Stop Comparing Trump’s Executive Order To The Japanese Internment

Stop Comparing Trump’s Executive Order To The Japanese Internment

I have lost count of the number of people I have seen posting everywhere on social media who are now immigration law experts. (Everyone apparently has been sleeping at Holiday Inn Express hotels, I guess.) If you listen to any number of protestors, politicians, or activists, there is an oft-repeated comparison: This is the “darkest day” in immigration since the Japanese internment camps.

As someone whose family was interned in those camps, let me just say…. NO. STOP, NOW. THIS IS NOT ANYTHING LIKE THAT.
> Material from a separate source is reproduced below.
Calculated properties

formula	space group	system	theory	energy relative to the unstrained cell [meV/atom]	mean in-plane stress, positive in tension [GPa]
hexagonal bismuth tellurochloride (BiTeCl)	P6_3mc	-1% (0001) biaxial strain	revPBE+D3(BJ)	1.128	-0.578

First of all, no one seems to know what the ACTUAL wording of Executive Order 9066 really was. This was the entire crux of that order:

Now, therefore, by virtue of the authority vested in me as President of the United States, and Commander in Chief of the Army and Navy, I hereby authorize and direct the Secretary of War, and the Military Commanders whom he may from time to time designate, whenever he or any designated Commander deems such action necessary or desirable, to prescribe military areas in such places and of such extent as he or the appropriate Military Commander may determine, from which any or all persons may be excluded, and with respect to which, the right of any person to enter, remain in, or leave shall be subject to whatever restrictions the Secretary of War or the appropriate Military Commander may impose in his discretion. The Secretary of War is hereby authorized to provide for residents of any such area who are excluded therefrom, such transportation, food, shelter, and other accommodations as may be necessary, in the judgment of the Secretary of War or the said Military Commander, and until other arrangements are made, to accomplish the purpose of this order.
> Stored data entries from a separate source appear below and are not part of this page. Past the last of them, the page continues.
formula, space group, system, theory, result
2H-molybdenum disulfide, P63/mmc, "Bi_S center, +3.6% biaxial strain in the (0001) plane, 1/16 doping", HSE06 hybrid DFT, calculated energy gap between occupied and unoccupied states 0.000 eV
Ni3S4, Fd-3m, "neutral S interstitial, 28-atom cell", DFT-LDA, density of electronic states g(E) within roughly 0.4 eV on either side of the Fermi level 0.590 states/eV per atom
Te (tellurium), -, "thin film exposing the (10-11) face, thickness ≈ 10 Å, S substituted for the outermost Te", DFT (PBE), calculated band gap Eg 0.3 eV
monoclinic Ge1 Pt2 Si1(010) slab, P21/m, slab thickness = 7.3 Å, DFT-LDA, density of electronic states g(E) within roughly 0.2 eV on either side of the Fermi level 0.375 states/eV per atom
orthorhombic Nb1 Si4 Ti1(010) slab, Amm2, slab thickness = 5.3 Å, PET-MAD-S 1.6 (machine-learned potential), γ_surf 2.2 J/m2
Nb3Zr2N5, C2/m, -, DFT (PBE), "ρ 7.796 g/cm³; nearest-neighbor distance averaged over all atoms 2.209 Å; lattice parameter along the a axis 10.60 Å; unit cell dimension b 3.158 Å; cell parameter along the c axis 7.771 Å; ∠(a, c) of the conventional cell 119.5 deg"
monoclinic Cd5 Hg1 S6(010) slab, Cm, slab thickness = 6.3 Å, DFT (PBE), conduction band minimum below the vacuum level 4.3 eV
trigonal As1 Br1 Zr1, P3m1, "isolated sheet, 1L", PBE+D3(BJ), nearest-neighbor distance averaged over all atoms 2.690 Å; thickness between the outermost atoms 3.282 Å; lattice parameter along the a axis 3.779 Å
trigonal Hf3 S8 Zr1, P-3m1, -, PBE+D3(BJ), effective mass of electrons 0.56 m₀
NaHS (sodium hydrosulfide), -, "thin film exposing the (100) face, film thickness ~11 Å, plane indexed on the ordered lattice", DFT (PBEsol), conduction band minimum below the vacuum level 2.0 eV
orthorhombic C4 Ta2 W1 Zr1, Cmmm, "Mo_W center, sublattice concentration 1/4", PET-MAD-S 1.6 (machine-learned potential), energy of substitution -0.3 eV
hexagonal Ag1 Al1, P-6m2, "V_Ag^{0} center, 36-site supercell, μ_Al at the Al-rich limit", PET-OMAD-S (machine-learned potential), formation energy E_f 0.5 eV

Notice what is not in this paragraph – and actually never is mentioned in the entirety of the executive order? The word “Japanese.” To put it bluntly, if FDR had gotten it into his head to ban all redheads from whatever newly-created “military area” had been designated, this EO would have given him the power to do that. That’s how wide sweeping EO 9066 could have been interpreted. How widespread is Trump’s executive order? It covers seven countries of origin. Now, you can agree or disagree with the EO that Trump signed, but the criteria of who is actually being prohibited from traveling to the United States is significantly more specific than “any or all persons” that a Cabinet Secretary or Military Commander decides needs to be “excluded.”